Five Things for the Week of February 17, 2025.

One: Keith Haring, Unfinished Painting (1989)

Haring painted this shortly before his death, in early 1990, of complications from AIDS at the age of 31. He deliberately left the work unfinished. Someone posted this image to Bluesky the other day, and it reminded me of the 2016 show at the Met Breuer, “Unfinished,” consisting of 190 works of art that were left either deliberately or accidentally unfinished by their creators, and prompted me to assemble some of my own favorites of the genre.

Keith Haring, Unfinished Painting

Two: Gilbert Stuart, The Athenaeum Portrait (1796)

An obvious cliché by this point, I still love the circumstances of this painting’s origins—commissioned by Martha Washington to paint the former President and First Lady, Stuart instead saw the commercial potential in the work, and refused to finish it or deliver it to Martha, subsequently using it as the basis for multiple copies after Washington’s death (Stuart jokingly referred to it as his “hundred dollar bill,” since that was what he charged for reproductions). While some of the later copies were finished, and depicted Washington’s torso, there’s something about the original, where the clichéd image of Washington’s head is swallowed up entirely by an empty and unforgiving wasteland of brown, which seems to be encroaching on the subject, as though at any moment it will consume the canvas entirely.

Gilbert Stuart, The Athenaeum Potrait

Three: Alice Neel, Black Draftee (James Hunter) (1965)

There’s always something of the memento mori of the unfinished work; whether it remains unfinished because of the artist’s death or the subject’s: there’s a brokenness that calls into sharp relief of something that will now, forever, remain undone. Neel came across Hunter a week before he was scheduled to be sent to Vietnam, asked him to sit for her; when Hunter did not return the following day for a second sitting, Neel signed the work and called it finished. Hunter’s subsequent whereabouts have never been determined; his name does not appear on the Vietnam Memorial, so it is unlikely he was killed, but beyond that his fate is unknown.

Alice Neel, Black Draftee (James Hunter)

Four: Henry Fuseli, Night and Her Children Aither & Hemera (c. 1810-1815)

Just as Haring’s image echoes Stuart’s in its composition, Neel’s, to my mind, echoes Stuart’s in its subject. But as compelling as I find these images in which there is only a head surrounded by a sea of encroaching blankness, equally compelling to me are those unfinished images such as Fuseli’s, where only the faces remain undone, as though censored or blighted out by some powerful light.

Contrary to the idea that the work must be finished, holistic, its effect unified and deliberate, unfinished work often feels more real and powerful to me, and is a reminder of the aesthetic effect of the broken, the collaged, the half-gestured, the truncated, and the piecemeal.

Henry Fuseli, Night and Her Children Aither & Hemera

Five: Jan Van Eyck, Saint Barbara (1437)

It’s unclear to modern scholars if Van Eyck’s painting even is unfinished—there are signs to indicate that he may have been done with it, and that it represents, not a preliminary sketch to an unrealized painting, but rather an unusual drawing augmented with light coloring.
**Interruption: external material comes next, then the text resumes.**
We ran GGA-PBE on Si2P2O (Cmc21) (remark: without LO-TO splitting) and found that its ω_max(Γ) is 866 cm^-1. When trigonal GaInNAs (P3m1) is calculated with GGA-PBEsol (remark: without LO-TO splitting), the ω_max(Γ) is 475 cm^-1. We ran PBE+D3(BJ) on rhombohedral gallium(II) sulfide (GaS) (R-3m) (+1.2% (0001) biaxial strain) (remark: without LO-TO splitting) and found that its ω_max(Γ) is 360 cm^-1. Measurements on GaS (3R rhombohedral R-3m) find a highest zone-centre phonon of 362 cm⁻¹ (film, Raman). We ran MACE-MPA-0 (machine-learned potential) on monoclinic NiCoFeMn (P2/m) (remark: without LO-TO splitting) and found that its ω_max(Γ) is 261 cm^-1. We ran PET-MAD-S 1.6 (machine-learned potential) on tetragonal niobium phosphide (NbP) (I41md) (-3% (001) biaxial strain) (remark: without LO-TO splitting) and found that its ω_max(Γ) is 393 cm^-1. Measurements on unstrained NbP (I41md) find a highest zone-centre phonon of 391 cm⁻¹ (single crystal, Raman at room temperature). We ran EAM (force field) on tetragonal AlCoAg2 (P4/mmm) (under 6 GPa pressure) (remark: without LO-TO splitting) and found that its ω_max(Γ) is 307 cm^-1. We ran PET-OMat-S (machine-learned potential) on hexagonal FeBa2Te3 (P-6) (remark: without LO-TO splitting) and found that its ω_max(Γ) is 219 cm^-1. When 1T-hafnium diselenide is calculated with PET-OMat-S+D3(BJ) (machine-learned potential) (remark: without LO-TO splitting), the ω_max(Γ) is 221 cm^-1. We ran GFN1-xTB (tight binding) on zinc-blende SiGe (remark: without LO-TO splitting) and found that its ω_max(Γ) is 332 cm^-1. Experimentally, Si0.5Ge0.5 (diamond-type random alloy, Fd-3m) has a highest zone-centre phonon of 490 cm⁻¹ (film, 300 K, Raman scattering). We ran GGA-PBEsol on YInN2 (R-3m) (remark: without LO-TO splitting) and found that its ω_max(Γ) is 544 cm^-1. When monoclinic SnGaScMgN4 (Pm) is calculated with PET-OMat-S (machine-learned potential) (remark: without LO-TO splitting), the ω_max(Γ) is 649 cm^-1. We ran SevenNet-0 (machine-learned potential) on Sc3AlO6 (Cm) (remark: without LO-TO splitting) and found that its ω_max(Γ) is 695 cm^-1. We ran LDA on trigonal Al2AsSb (P3m1) (remark: without LO-TO splitting) and found that its ω_max(Γ) is 362 cm^-1. We ran PET-OMAD-S+D3(BJ) (machine-learned potential) on cubic barium titanate (BaTiO3) (Pm-3m) (at the lattice parameters of SrTiO3) (remark: without LO-TO splitting) and found that its ω_max(Γ) is 523 cm^-1. Measurements on unstrained BaTiO3 (P4mm) find a highest zone-centre phonon of 515 cm⁻¹ (single crystal, Raman). We ran GGA-PBE on trigonal AlTlPAs (P3m1) (remark: without LO-TO splitting) and found that its ω_max(Γ) is 353 cm^-1. We ran LDA on cubic MnRuY2O6 (Fm-3m) (remark: without LO-TO splitting) and found that its ω_max(Γ) is 830 cm^-1.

This is true of a number of works in the Met’s Unfinished show, including several JMW Turner paintings that scholars cannot now tell if were meant to be finished or not. I love those, but have a slight preference for Van Eyck’s in this particular genre, since the image itself includes the tower where Saint Barbara is imprisoned, itself, in Van Eyck’s rendering, unfinished.